Michelle Richmond is the author of six books. Her new novel, Golden State, and her new story collection, Hum, winner of the Catherine Doctorow Innovative Fiction Prize, were published in Spring of 2014. Her previous books include the award-winning story collection The Girl in the Fall-Away Dress, the novels Dream of the Blue Room and No One You Know, and the New York Times and international bestseller The Year of Fog.
Michelle has received the Hillsdale Award for Fiction from the Fellowship of Southern Writers, the Associated Writing Programs Award, and the Mississippi Review Fiction Prize. Her stories and essays have appeared in Glimmer Train, the Oxford American, the Wall Street Journal, Salon, Playboy, The Guardian, The Believer, Best American Fantasy, The Kenyon Review, The Missouri Review, and many magazines and anthologies.
She holds an MFA from the University of Miami, where she was a James Michener Fellow. She has taught in the MFA programs in Creative Writing at the University of San Francisco, California College of the Arts, Bowling Green State Uiversity, and St. Mary’s College of Moraga, where she served as Distinguished Visiting Writer. She currently serves on the board of The Authors Guild and recently held the Sister Catharine Julie Cunningham Chair at Notre Dame de Namur University.
She is represented by Valerie Borchardt of Georges Borchardt, Inc.
Media: please see the press kit for an extended bio.
A personal note & video from Michelle
I was born and raised in Alabama. I knew I wanted to be a writer from the time I was in middle school. I always thought I’d be a journalist, but as it turned out, the creative writing minor at the University of Alabama, circa 1992, won out over the journalism major. The problem with journalism, I quickly discovered, was that I wasn’t allowed to make anything up.
After college, I bounced around the South for a while, working as an advertising copywriter, a hostess at CB’s Rock and Roll Cafe, and a receptionist at a tanning salon. Realizing that all I really wanted to do was write a little and read a lot, I decided to get an MFA in Creative Writing. That’s how I ended up in Fayetteville, Arkansas, where I met my husband. Then I moved to Miami to finish my MFA, because I thought it would be wonderful to live on the beach. It was.
Next stop: New York City, where I worked in the Empire State Building as the personal English tutor for the president of a Chinese trading company.
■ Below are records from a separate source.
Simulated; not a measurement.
{"formula": "La3IrZn", "space_group": "Fmmm", "property": "orbital make-up of the electronic states", "method": {"name": "r²SCAN, with Löwdin's projections of the states", "program": "our DFT code", "known_error": "In our tests on 61 crystals, our DFT code and VASP agreed within 0.05 eV on a centre and 1 point on a share nine times in ten, but another choice of orbitals often changes a share by 10 to 60% of itself, and typically moves a centre by 0.1 eV, or by 0.3 for an early metal's d and 0.7 for a metal's p."}, "notes": ["Our DFT code projects the states on free atoms' orbitals, made orthogonal by Löwdin's method, and our own script averages over energy, so counts and shares are approximate.", "A shell's centre is the mean energy of the middle 80% of its filled states, over all its element's atoms, and its marks are the means around their 10% and 90% points. Its count includes its share of the bonds, so a formally empty shell has one too.", "In our tests against measurement (in arXiv:1505.05245 and arXiv:2007.11150), r²SCAN put the d states of Zn and Cd 1.6 to 3.2 eV too high.", "Energies are from the Fermi level, and states are counted down to −12 eV, or −17 for La 5d and Zn 3d. A shell may have gaps between its marks, so its centre is a mean and needn't be a level. Weight in a distant band can pull a mark far out, and the centre too.", "Densities of states are of both spins, and are converged to about 5%, except beside narrow peaks and in dips. Those at the Fermi level are averaged over about 0.1 eV, so beside a steep edge they take in its tail.", "The rest of the states lies in shells that aren't named, such as most elements' outer s, or in no orbital, as between the atoms. Most metals' empty p shells aren't projected on, so their neighbours' counts and shares take in part of that weight.", "The d shell of La is wide enough to take in part of the neighbours' states, so its weight in the filled states and at the Fermi level can be too high.", "The f shell of La is empty in the free atom, so its count is mixed in from other states, and its weight in the filled states and at the Fermi level depends much on the projection.", "These states are calculated without spin–orbit coupling, which would split Ir 5d."], "values": {"filled_shells": {"La 5d": {"electrons_per_atom": 2.4, "centre_eV": -1.88, "lower_mark_eV": -4.2, "upper_mark_eV": -0.3}, "La 4f": {"electrons_per_atom": 0.2, "centre_eV": -1.68, "lower_mark_eV": -3.4, "upper_mark_eV": -0.2}, "Ir 5d": {"electrons_per_atom": 8.0, "centre_eV": -2.8, "lower_mark_eV": -3.5, "upper_mark_eV": -1.9}, "Zn 3d": {"electrons_per_atom": 9.9, "centre_eV": -7.09, "lower_mark_eV": -7.5, "upper_mark_eV": -6.9}}, "states_at_the_fermi_level_per_eV_per_atom": 0.82, "mean_states_per_eV_per_atom_in_ranges_from_the_fermi_level": {"−1.5 to 0 eV": 0.76, "−0.3 to 0 eV": 0.64, "0 to 0.3 eV": 0.89, "0 to 1.5 eV": 1.26}, "shares_at_the_fermi_level_percent": {"La 5d": 65, "Ir 5d": 9, "La 4f": 8, "the rest": 17}, "states_at_the_fermi_level_per_eV_per_atom_of_its_element": {"La 5d": 0.89, "La 4f": 0.11, "Ir 5d": 0.39, "Zn 3d": 0.013}}, "structure": {"cell": {"a": 6.607, "b": 9.783, "c": 16.586}, "sites": [["La", "8i", 0, 0, 0.2006], ["La", "16m", 0, 0.193, 0.4019], ["Ir", "8f", 0.25, 0.25, 0.25], ["Zn", "8g", 0.1853, 0, 0]], "relaxed_in": "r²SCAN", "starting_structure": "a calculated one from the Alexandria database"}, "ground_state": {"method": "r²SCAN", "program": "our DFT code", "energy_above_hull_meV_per_atom": 59, "magnetic_order": "none"}, "notes_on_the_results": {"notes": ["Within 1.5 eV of the Fermi level the density of states, per eV and atom and averaged over about 0.1 eV, is highest (1.67) at +1.35 eV. Within 1.5 eV of the Fermi level it is lowest (0.60) at −0.20 eV."]}, "run_times": {"this_property": ["Our DFT code, r²SCAN single point with density of states (10 atoms, 7×7×7 k-mesh, 13×13×13 k-mesh for the density of states): 55 s on 16 vCPUs (AMD EPYC)."]}}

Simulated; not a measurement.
{"formula": "LaNbPO", "space_group": "P4/nmm", "property": "electric field gradients and quadrupole couplings", "method": {"name": "r²SCAN", "program": "dft", "known_error": "In our tests on 74 crystals, 83 quadrupole couplings of various elements lay typically 10% from the measured ones, and within 25% four times in five, though small ones can be far off."}, "notes": ["The gradients are for atoms at rest. Vzz is the tensor's principal value of largest size. A coupling is the size of eQVzz/h, for the isotope's tabulated quadrupole moment Q (Stone, IAEA, INDC(NDS)-0833, 2021)."], "caution": "Some of these results are doubtful; see the notes after them.", "values": {"sites": {"La": {"Vzz_1e21_V_per_m2": 1.61, "asymmetry": 0.0, "isotope": "139La", "quadrupole_coupling_size_MHz": 8.02, "highest_NQR_line_MHz": 1.72}, "Nb": {"Vzz_1e21_V_per_m2": 6.41, "asymmetry": 0.0, "Vzz_axis": "along c", "isotope": "93Nb", "quadrupole_coupling_size_MHz": 49.6, "highest_NQR_line_MHz": 8.27}, "P": {"Vzz_1e21_V_per_m2": -0.62, "asymmetry": 0.0}, "O": {"Vzz_1e21_V_per_m2": 1.08, "asymmetry": 0.0, "isotope": "17O", "quadrupole_coupling_size_MHz": 0.67, "highest_NQR_line_MHz": 0.201}}}, "structure": {"origin_choice": 2, "cell": {"a": 4.046, "c": 9.265}, "sites": [["La", "2c", 0.25, 0.25, 0.367], ["Nb", "2a", 0.75, 0.25, 0], ["P", "2c", 0.25, 0.25, 0.8289], ["O", "2b", 0.75, 0.25, 0.5]], "relaxed_in": "r²SCAN", "starting_structure": "a calculated one from the Open Quantum Materials Database"}, "ground_state": {"method": "r²SCAN", "program": "dft", "energy_above_hull_meV_per_atom": 65, "magnetic_order": "none"}, "notes_on_the_results": {"notes": ["At Nb, a coarser mesh of k-points changes the gradient by 5%.", "By Löwdin's projections, Nb's d orbitals hold 4.34 electrons, and dxy + dx²−y² − (dxz + dyz)/2 − dz² is +0.21, with z along the axis of Vzz. These counts move charge from anions to cations, so they compare only between sites with like neighbours, and to about 0.03 electron. A positive imbalance makes Vzz more positive, but uneven p orbitals, which aren't counted, often outweigh it.", "At La, P and O, a coarser mesh of k-points may change the gradient by up to a quarter, or by 0.04 × 10²¹ V/m² where it is small."]}, "run_times": {"this_property": ["r²SCAN single point with electric field gradients (8 atoms, 2,700 k-points): 12 s on 16 vCPUs (AMD EPYC).", "r²SCAN single point with electric field gradients (8 atoms, 1,210 k-points): 24 s on 4 vCPUs (AMD EPYC).", "r²SCAN single point (8 atoms, 576 k-points): 18 s on 4 vCPUs (AMD EPYC).", "Together these used 6.0 vCPU-minutes."]}}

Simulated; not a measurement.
{"formula": "ZnAl2Se3S", "space_group": "P1", "property": "band gap", "method": {"name": "HSE06, without phonons or spin–orbit coupling, but for the values that name the coupling", "program": "dft", "known_error": "In our tests on 150 semiconductors to which it gave 1 to 4 eV, HSE06 missed the measured gap by 0.3 eV on average, and was up to about 1 eV too narrow in ionic ones."}, "notes": ["Coordinates of k are in the reciprocal axes of the conventional cell."], "structure": {"cell": {"a": 5.504, "b": 5.517, "c": 6.625, "alpha": 114.62, "beta": 113.78, "gamma": 90.62}, "sites": [["Zn", "1a", 0, 0, 0], ["Al", "1a", 0.5109, 0.5101, 0.9999], ["Al", "1a", 0.7537, 0.2659, 0.5098], ["Se", "1a", 0.1349, 0.1237, 0.7368], ["Se", "1a", 0.3843, 0.8765, 0.2668], ["Se", "1a", 0.8911, 0.4033, 0.2669], ["S", "1a", 0.63, 0.6201, 0.7523]], "relaxed_in": "r²SCAN", "starting_structure": "a calculated one from the Open Quantum Materials Database"}, "values": {"band_gap_eV": 3.44, "gap_type": "indirect, but nearly direct", "valence_top_at": "zone-boundary point k = (0.5, −0.5, 0)", "conduction_bottom_at": "Γ", "least_direct_gap_eV": 3.47, "least_direct_gap_at": "Γ", "band_gap_with_spin_orbit_eV": 3.4}, "ground_state": {"method": "r²SCAN", "program": "dft", "energy_above_hull_meV_per_atom": 6, "band_gap_eV": 2.97, "magnetic_order": "none"}, "notes_on_the_results": {"notes": ["The gap with spin–orbit coupling is HSE06's, less the 0.04 eV that the coupling takes from the gap in r²SCAN on this structure.", "In r²SCAN the coupling makes the gap direct."]}, "run_times": {"this_property": ["HSE06 single point (7 atoms, 4×4×4 k-mesh): 16 s on 16 vCPUs (AMD EPYC).", "r²SCAN+SOC single point with band energies (7 atoms, 4×4×4 k-mesh, with a search for the band edges over many further k-points): 25 s on 16 vCPUs (AMD EPYC).", "Together these used 11 vCPU-minutes.", "Of these, the runs added for a study of the band edges with spin–orbit coupling (methods run: r²SCAN+SOC) used 6.7 vCPU-minutes.", "A calculation may also rest on runs that weren't added for it."]}}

That job took me to Beijing, which inspired my first novel, Dream of the Blue Room. My husband and I moved to San Francisco in 1999. I took one look at Ocean Beach, and I was hooked. We’ve been in the Bay Area ever since.
For years, I taught creative writing and literature in various MFA programs in creative writing: the University of San Francisco, California College of the Arts, Bowling Green State University, & St. Mary’s College of Moraga. Along the way, I had a baby. A few months later, my agent sold The Year of Fog. I kept teaching until The Year of Fog came out in paperback, and then I quit teaching to concentrate on a) the baby , who was now a toddler, and b) the next book.
The next book, No One You Know, I wrote rather quickly. The one after that, Golden State, took me five years. I think that’s because, for a while, I couldn’t really figure out what I wanted to say. And then I did. And once I knew what I wanted to say, it all seemed to come together. I’m very excited about GOLDEN STATE, which, like The Year of Fog, might be classified as “a page turner with a philosophical bent.” It’s a bit of a nail-biter, I hope, but it’s also a story about marriage, forgiveness, and loyalty. There might be some San Francisco in it.
During the years that I was writing Golden State, I was also writing short stories, several of which will be published next year in my first story collection in more than a decade, Hum. When it comes to narrative, I like the long haul, but I also like the short sprint. Stories are my first love, and it’s exciting to return to them after a long hiatus.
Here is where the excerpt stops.